I have taken a probability course last year but we didn't cover that notion.
I do know the steps in the discrete case. finding the support of $X + Y$… calculating the the probability of each element of the support… dressing a table. however this process is very intuitive and self-explanatory.
the convolution is very useful when taking inverse of product of Laplace/Fourier transforms which is why it's hard for me to think of an analogy between taking the inverse of integral and computing the PDF of the sum of two random variables.
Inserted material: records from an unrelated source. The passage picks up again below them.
Simulation summary

formula  symmetry  method  result  lab value
wurtzite AlSb  P63mc  r2SCAN  VRH shear modulus G 31.74 GPa; Young's modulus E in the Hill approximation 80.01 GPa; C11 102.4 GPa; C12 37.06 GPa; C13 25.67 GPa  AlSb (F-43m): Young's modulus = 83 GPa (polycrystal, 298 K); AlSb (zincblende, F-43m): shear modulus = 31.1 GPa (isotropic polycrystal average)
1T-hafnium diselenide  P3̄m1  PBE+D3(BJ)  VRH shear modulus G 26.93 GPa; Young's modulus E in the Hill approximation 64.89 GPa; C11 120.2 GPa; C12 23.43 GPa; C13 8.82 GPa  -
rhombohedral La₂PbZrO₆  R3̄  SevenNet-l3i5 (machine-learned potential)  VRH shear modulus G 37.96 GPa; Young's modulus E in the Hill approximation 99.42 GPa; C11 175.4 GPa; C12 96.80 GPa; C13 41.81 GPa; C33 113.3 GPa  -
AuAgSn2  P3m1  PET-OMat-S (machine-learned potential)  VRH shear modulus G 12.25 GPa; Young's modulus E in the Hill approximation 34.46 GPa; C11 71.17 GPa; C12 61.74 GPa; C13 45.00 GPa; C33 111.0 GPa  -
tetragonal Fe₆CoPd₅  P4/mmm  MACE-MPA-0 (machine-learned potential)  VRH shear modulus G 69.94 GPa; Young's modulus E in the Hill approximation 184.4 GPa; C11 221.2 GPa; C12 135.2 GPa; C13 144.1 GPa; C33 231.6 GPa  -
YSc2N3  Immm  PBEsol  VRH shear modulus G 145.7 GPa; Young's modulus E in the Hill approximation 349.9 GPa; ν_VRH 0.201; polycrystalline P-wave velocity 8.822 km s⁻¹; transverse wave speed c_T in a polycrystalline solid 5.397 km s⁻¹; Θ_D (elastic) 770.2 K  -
Ga4C3  R-3m  PET-OMAD-S (machine-learned potential)  VRH shear modulus G 89.48 GPa; Young's modulus E in the Hill approximation 221.2 GPa; C11 292.5 GPa; C12 109.6 GPa; C13 59.92 GPa; C33 231.7 GPa  -
tetragonal Na₂TaNbO₆  P4/mmm  r2SCAN  VRH shear modulus G 116.9 GPa; Young's modulus E in the Hill approximation 294.9 GPa; C11 463.2 GPa; C12 77.72 GPa; C13 77.67 GPa  -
Q: What does r2SCAN give for Sb-121 Moessbauer spectrometry of orthorhombic Ga₂Ba₆Sb (Immm)?
A: The site-averaged isomer shift δ_IS (rel. to InSb) is 0.71 mm/s.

Calculated properties

Cr1 Fe1 O6 Sr4 (C2/m, No. 12), ε = +1.6% along [001], all other strain components zero
functional: DFT (PBEsol)
magnetic moment: 0.13 μ_B/atom

Co1 H6 K2 Zn1 (P3̄m1, No. 164)
functional: DFT (PBEsol)
magnetic moment: 0.04 μ_B/atom

Mn2Pd2Ni3 (C2/m)
functional: vdW-DF
magnetic moment: 1.38 μ_B/atom

Mn1 O3 Pb2 (P3̄m1, No. 164), lattice parameters set to Ba₂MnO₃ values
functional: HSE06 hybrid DFT
magnetic moment: 0.83 μ_B/atom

ordered NaTa0.5Nb0.5O3 [R-3] (uniaxial strain ε = -2% along [0001]) was studied in PBE, where its calculated smallest direct gap equals 2.336 eV. Within r2SCAN, ordered GaP0.5As0.5 [P-4m2] is found to have a calculated smallest direct gap of 1.591 eV. Measurements on GaP0.5As0.5 (alloy, F-43m) find a smallest direct gap of 2.04 eV (polycrystal, 1e+17 carriers per cm³, 300 K, electroreflectance). Mg6S4TeSe [P3] ((0001)-plane biaxial strain: -3.6%) was studied in PBE0@PBE, where its calculated smallest direct gap equals 4.177 eV. Within PBEsol, ordered In0.5Ga0.5AlSe3 [Pm] is found to have a calculated smallest direct gap of 0.759 eV. Within HSE06, WS3 [P-421m] (under an applied pressure of 2 GPa) is found to have a calculated smallest direct gap of 1.216 eV. Within GLLB-SC, high quartz (SiO2) ((11-20)-plane biaxial strain: -3.6%) is found to have a calculated smallest direct gap of 9.960 eV. Experimentally, unstrained SiO2 (P42/mnm) has an optical gap of 8.75 eV (single crystal, 290 K, optical absorption threshold). Within PBE0, HfSiO4 [C2] (lattice parameters set to GeSiO4 values) is found to have a calculated smallest direct gap of 7.259 eV. Within HSE06, BiAsSeTe2 [R3m] (on the lattice of BiSbSeTe2) is found to have a calculated smallest direct gap of 0.301 eV. GeSi2N4 [R3m] ((11-20)-plane biaxial strain: +3.6%) was studied in HSE06@PBE, where its calculated smallest direct gap equals 3.488 eV. SnPbS2 [Pmc21] was studied in HSE06@PBE, where its calculated smallest direct gap equals 1.453 eV. GeSi5 [I-4m2] (under an applied pressure of 1 GPa) was studied in PBEsol, where its calculated smallest direct gap equals 0.470 eV. ZrCaO3 [P3m1] was studied in GW (G₀W₀@PBE), where its calculated smallest direct gap equals 5.399 eV.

Simulation summary

Calculations on GaO3Tl (space group P63/mmc) with HSE06 yield a V/N of 12.2 Å^3/atom.
Calculations on interstitial H in beta-Ga2O3 (space group C2/m) with the study of a defect in HSE06 (with r2SCAN's lattice and size correction) yield a HSE06 formation energy of H_i⁺ at the VBM (H2 gas reference) of -2.29 eV.
Calculations on a (021) slab of Ga3O5Rb (space group Pna21) with r²SCAN yield a specific surface energy of 1.01 J m-2.
With r²SCAN, we obtain for a (0001) slab of NW2 (space group P63/mmc) a WF of 5.73 eV.
With r2SCAN+rVV10, we obtain for CS3Tl2 (space group C2/c) a calculated electronic band gap of 1.67 eV.
With r²SCAN, we obtain for a (110) slab of GaMo2Zn3 (space group P4132) (slab: large) a carbon adsorption energy calculated with the r²SCAN functional of 1.79 eV, an oxygen adsorption energy calculated with the r²SCAN functional of -1.23 eV and a r2SCAN-calculated ΔΔE_ads(C − O) of 3.02 eV.
Calculations on a (30-31) slab of CaGa2Rh3 (space group P6/mmm) with r²SCAN yield a specific surface energy of 1.56 J m-2.
With the study of adsorption in HSE06+D4 (starting from r2SCAN's structures), we obtain for a (0001) slab of InPt (space group P6/mmm) (slab: large) an adsorption energy of hydrogen from HSE06 with the D4 dispersion correction of -0.71 eV.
Calculated properties

Q: What does ωB97M-V//r2SCAN+rVV10 give for 3-hexyne adsorbed on Si(100)-(2×1), with one H on each dimer atom (molecular adsorption, coverage 0.85 nm⁻²) (remark: not checked against measurements; at best metastable, as a reacted form is lower in r2SCAN+rVV10)?
A: The E_ads (negative for stable adsorption) is -0.45 eV.

Task: estimate the r2SCAN+rVV10 result for W(NtBu)2(NMe2)2 adsorbed on bare α-quartz SiO2(0001), closed by siloxane bridges (molecular adsorption, coverage 0.70 nm⁻²) (remark: not checked against measurements).
Answer: E_ads (negative for stable adsorption) -0.72 eV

transition-state theory on rev-vdW-DF2//r2SCAN+rVV10 run on amorphous SiO2 with 4.1 OH per nm², reaction O-H* + MoCl5 → O-MoCl4* + HCl at a full inhibitor layer of trimethoxy(propyl)silane (bound by Si(nPr)(OMe)3 + H* → SiC5H13O2* + CH4O; 2.8 per nm²), 1.45 nm² cell, gas at 10 Pa (remark: not checked against measurements; a higher saddle may lie on the way; one patch of a glass that a learned potential made; the slab has a lower form; with estimated vibrations) finished: base-10 logarithm of the unimolecular rate constant from the adsorbed state in s⁻¹ at 400 °C = -11.0
DFT (LDA) run on a bilayer of WSSe (S-W-Se from the bottom) on MoSe2 in AbA CbC stacking, sites lettered from the bottom, anions in capitals, strained to a common lattice (remark: not checked against measurements) finished: calculated E_g = 1.15 eV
First-principles data

Crystal; Symmetry; Case; Method; Calculated energy band gap [eV]
AsO6SbSr; P-31m; -; GW (G₀W₀@r2SCAN); 5.5
At2Cl2Cs2Sn; I4/mmm; -; mTASK; 2.5
BaCaHg2As2; P-3m1; -; sX-LDA; 0.0
cadmium scandium tin oxide (CdSc2SnO6); R3; with the lattice vectors of MgSc2SnO6; r2SCAN; 3.6
O6TeY2; I-42m; -; PBEsol; 2.2
InAl5P2As4; P3m1; at 1.5 GPa; HSE06; 1.3
scandium iron gallium carbide (Sc2FeGaC); P4/mmm; -; HISS; 0.0
Mn4Co5 intermetallic; I4/mmm; -; HSE06; 0.0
Calculated properties

| compound | space group | functional | result |
|---|---|---|---|
| BiAlPAs | Pmm2 | GGA-PBEsol | a-axis lattice constant 4.044 angstrom; b 4.269 angstrom; c 6.280 angstrom; calculated density 5.235 g/cm³; average distance from each atom to its closest neighbor 2.499 angstrom; minimum distance from P to its nearest neighbors 2.371 angstrom |
| MgSnS₂ | P4/nmm | rVV10 | reciprocal of the direction-averaged inverse hole effective mass 1.139 m₀ |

Calculated properties

Ge2SSe in R-3m, at 2 GPa | DFT (PBEsol) | dilatation ΔV/V -2.650 %
Fe4Ni in R-3m | DFT (PBE) (remark: doubtful) | net magnetization 2.18 μ_B/atom; vs measured: Fe0.8Ni0.2 (alloy): saturation moment per atom 2.22 μB
BaMgPCl in P4/nmm | DFT-LDA | DOS within ~0.2 eV of EF 0.154 states/eV per atom
SnSi5C6 in Cm, under biaxial strain of -1.2% in the (001) plane | r2SCAN meta-GGA | distance from tin to the furthest atom in its first coordination sphere 2.124 Å | strain perpendicular to the (001) plane 0.559 %
VWSe4, isolated sheet, ε_biax = +1% in plane | MACE-MPA-0 (machine-learned potential) | energy difference ΔE with respect to the unstrained lattice 2.119 meV per atom | average in-plane stress (tensile positive) 1.024 N/m
Ga6PAs5 in Cm, -2.25% biaxial strain in the (001) plane | HSE06@PBE | computed lowest direct band-gap energy E_dir 1.307 eV
MoCrSb4 in P2, -1% biaxial strain in the (010) plane | DFT (PBE) | net magnetization 0.00 μ_B/atom
WMoTe4, isolated sheet, ε_biax = +1% in plane | PW91 | electron work function 4.58 eV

Compound	Space group	Case	Functional	Bulk modulus [GPa]	experiment
SiNb₂N₃	P3̄m1, No. 164	-	MACE-MPA-0 (machine-learned potential)	290	-
BiBa₂NbO₆	P4/mmm, No. 123	-	SevenNet-l3i5 (machine-learned potential)	106	-
HAlO2	Pmn21	-	r2SCAN+D4+SOC	179	bulk modulus 162.9 GPa (single crystal, Brillouin scattering)
cesium lead chloride	Pm3̄m, No. 221	on the lattice of CsHgCl3	PET-OMat-S (machine-learned potential)	47	unstrained CsPbCl3 (cubic perovskite, Pm-3m): bulk modulus 20.5 GPa (single crystal, 323 K, adiabatic, Hill average from single-crystal elastic constants, ultrasonic pulse)
Zn₄GeS₆	Cc, No. 9	-	MACE-MPA-0 (machine-learned potential)	47	-
H2FeSeO5	C2/c	-	MACE-MPA-0 (machine-learned potential)	45	-
HfSnCl₈	P2, No. 3	-	PET-OMat-S+D3(BJ) (machine-learned potential)	11	-
ordered InAs₀.₅Sb₀.₅	P4̄m2, No. 115	-	PBEsol+D3(BJ)+SOC	53	-
ordered NbW₀.₅Mo₀.₅	Pmm2, No. 25	-	MACE-MPA-0 (machine-learned potential)	259	-
anti-NiAs-type niobium nitride	-	-	PET-OMAD-S (machine-learned potential)	303	NbN (hexagonal epsilon, P63/mmc): bulk modulus 373 GPa (ceramic, 300 K, ultrasonic measurements)
MgCd₂Te₃	P6₃mc, No. 186	-	DFT (PBE)	35	-
alpha-quartz germanium dioxide	-	-	SevenNet-0 (machine-learned potential)	35	bulk modulus 39.1 GPa (α-quartz)
Mg3CdCu4O8	Amm2	-	SevenNet-0 (machine-learned potential)	92	-
Mn₃Fe₃Zr₂N₂	P4̄m2, No. 115	-	MACE-MPA-0 (machine-learned potential)	147	-
ordered MgTe₀.₅Se₀.₅	P6̄m2, No. 187	-	DFT (PBE)	52	-
Pd2CoNiO4	P2/m	-	PET-OMat-S (machine-learned potential)	171	-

Within DFT-PBEsol, the (001) surface of Ti3Sn2Sb2 (C2/m) (16.1 Å film) is found to have a work function of 4.12 eV.
orthorhombic Ge₇Si (Pmn2₁, #31) was studied in DFT-HSE06, where its calculated widest gap in the density of states around EF equals 0.562 eV and its calculated energy gap between occupied and unoccupied states equals 0.562 eV.
Bi replacing Pb (site 1 of 3) in triclinic PbSnSe₂ (P1, #1) (1 in 6) was studied in PW91 (remark: doubtful: it includes the strain energy of another functional's geometry), where its ΔE_sub equals 0.82 eV.
Within HSE06@PBE, a (100) slab of tetragonal GeSiO₄ (P-42₁m, #113) (6.5 Å film) is found to have a calculated minimum vertical band gap of 4.704 eV.
trigonal W₂Nb₂Se₃STe₄ (P3m1, #156) was studied in r²SCAN+rVV10+SOC (remark: doubtful: it includes the strain energy of another functional's geometry), where its E_f equals -0.52 eV/atom.
Experiment gives MgCuAl2 (Cmcm) a volume of 16.55 Å³/atom (diffraction). Within PBE+D3, S-phase MgCuAl₂ is found to have a V/N of 16.3 Å^3/atom.
Measurements on NaBiS2 (alloy, Fm-3m) find a band gap of 1.4 eV (nanostructure, optical absorption). A (11-20) slab of rhombohedral sodium bismuth sulfide (R-3m, #166) (12.0 Å film) was studied in DFT-HSE06, where its calculated VBM–CBM gap equals 2.36 eV.
Within DFT-PBE, a neutral missing P atom (next to 3 Al and 1 Ga) in trigonal InGaAlP₃ (P3m1, #156) (24-atom cell) (remark: doubtful: the moment doesn't fit the electron count, so bands are partly filled on this k-mesh) is found to have a calculated energy gap between occupied and unoccupied states of 0.000 eV.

Computed values

[DFT (r2SCAN)] O vacancy with 2 added H atoms near the amorphous Al2O3/bixbyite In2O3(001) interface, a-Al2O3 side of interface 1, d = 5.2 Å (remark: one site in one model; one charge is only metastable; the same calculation in HSE06 missed its lab check): ε(+2/0) above EV of bixbyite In2O3 = 2.96 eV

I'd like to know the intuition behind :
$$f_Z(z)=\int^{\infty}_{-\infty}f(x,z-x)dx$$
or just $$f_Z(z) = \int_{- \infty}^{\infty} f_X(x)f_Y(z-x)\;dx $$
when they are independent
not a proof as I already found some on this site and elsewhere.
Best Answer
I don't know what proofs you've seen, but the basic idea is that, if $X+Y=Z$, then $Y = Z-X$. Then take all possible values for $X$, and add them up.
Let's pass into discrete probability, just to be simple. Let $X$ and $Y$ be discrete random variables, and $Z = X+Y$. Notice that $$ P(Z=z \mid X = x) = P(Y = z-x) $$ So $$ P(Z=z) = \sum_{x} P(Z = z \mid X= x) P(X=x) = \sum_x P(Y=z-x) P(X=x) $$ If you set $f_X(x) = P(X=x)$ and so on, this amounts to $$ f_Z(z) = \sum_{x} f_X(x) f_Y(z-x) $$